List the types of code execution on Denver that, according to the passage below on Denver's performance, NVIDIA's slide breaks down by time spent.

§ **QUOTED PASSAGE**:
···
SPECing Denver's Performance

Finally, before diving into our look at Denver in the real world on the Nexus 9, let’s take a look at a few performance considerations.

With so much of Denver’s performance riding on the DCO, starting with the DCO we have a slide from NVIDIA profiling the execution of SPECInt2000 on Denver. In it NVIDIA showcases how much time Denver spends on each type of code execution – native ARM code, the optimizer, and finally optimized code – along with an idea of the IPC they achieve on this benchmark.

What we find is that as expected, it takes a bit of time for Denver’s DCO to kick in and produce optimized native code. At the start of the benchmark execution with little optimized code to work with, Denver initially executes ARM code via its ARM decoder, taking a bit of time to find recurring code. Once it finds that recurring code Denver’s DCO kicks in – taking up CPU time itself – as the DCO begins replacing recurring code segments with optimized, native code.
···
§ **SOURCE MATERIAL**:
DFT results

## Co5Ga4Al [P4/mmm], (101) surface, 8.3 Å film
r2SCAN meta-GGA results
remark: doubtful: the cell isn't fully relaxed
total magnetic moment per atom: 0.34 μB/atom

First-principles data

Within GAM, a hafnium dopant on an indium site (Hf_In) (site 1 of 3) in In3GaAl3P7 (Imm2) (site fraction 1/6) is found to have a calculated largest energy gap near the Fermi level of 1.241 eV and a calculated highest occupied to lowest unoccupied eigenvalue gap of 0.000 eV. Within DFT (r2SCAN), a bismuth dopant on a barium site (Bi_Ba) (10-fold site) in BaIrO3 (C2/c) (site fraction 1/6) is found to have a DOS near E_F (about ±0.4 eV) of 0.520 states/eV per atom. Within DD-r2SCANH, Sr4N2HBr (R-3m) is found to have a calculated largest energy gap near the Fermi level of 3.548 eV and a calculated highest occupied to lowest unoccupied eigenvalue gap of 3.548 eV. Within hybrid DFT (HSE06), SrGeF6 (Fm-3m) is found to have an atomic volume of 18.7 Å^3/atom. Within BEEF-vdW, the (111) surface of Ca2Rh6B (Fm-3m) (film thickness 14.0 Å) is found to have a calculated band gap E_g of 0.00 eV. The (11-20) surface of InB2P2As (P3m1) (3.5 Å film) was studied in hybrid DFT (HSE06), where its calculated band gap E_g equals 1.98 eV. Within hybrid DFT (HSE06), the (110) surface of HfIrCuAl (F-43m) (film thickness 6.6 Å) (remark: doubtful: it includes the strain energy of another functional's geometry) is found to have a surface formation energy of 1.79 J m⁻². Ca3MgAg2 (P4/mmm) was studied in DFT (PBEsol), where its bulk elastic modulus equals 34 GPa. Within DFT (PBEsol), the (010) surface of V7Ru5 (Cmmm) (film thickness 6.3 Å) is found to have a surface formation energy of 2.78 J m⁻². Within HISS, the (010) surface of Ag2CdGeSe3Te (Cm) (8.4 Å film) is found to have a calculated E_g^dir of 2.187 eV. Within r2SCAN+SOC, the (100) surface of BaInP (Pnma) (film thickness 11.4 Å) is found to have an E_vac − E_F of 3.45 eV. Within r2SCAN-L, Ga11GeSe6S6 (P3) (far pair) is found to have a calculated largest energy gap near the Fermi level of 0.579 eV and a calculated highest occupied to lowest unoccupied eigenvalue gap of 0.579 eV. A 2D slab of Cu2TiTe3 was studied in r2SCAN-L, where its E_vac − E_F equals 4.48 eV. Within DFT (r2SCAN), Cd8S5SeTe2 (Pmm2) (remark: doubtful) is found to have a directional harmonic mean hole mass ⟨1/m_h*⟩⁻¹ of 0.304 m_0. Within hybrid DFT (HSE06), Ca2Ag (P-62m) (remark: doubtful: it includes the strain energy of another functional's geometry) is found to have a ΔE_f of -0.20 eV atom⁻¹. Within PBEsol+DMFT, a gallium dopant on a platinum site (Ga_Pt) (next to 8 Al and 4 Pt) in MnPt3Al2 (P4/mmm) (site fraction 1/12) is found to have a largest local d moment surviving at long times in the paramagnet of 3.855 μB and a largest instantaneous d-shell moment m_inst of 3.953 μB.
···
§ **WRITTEN RESPONSE**:
- Native ARM code
- The optimizer
- Optimized code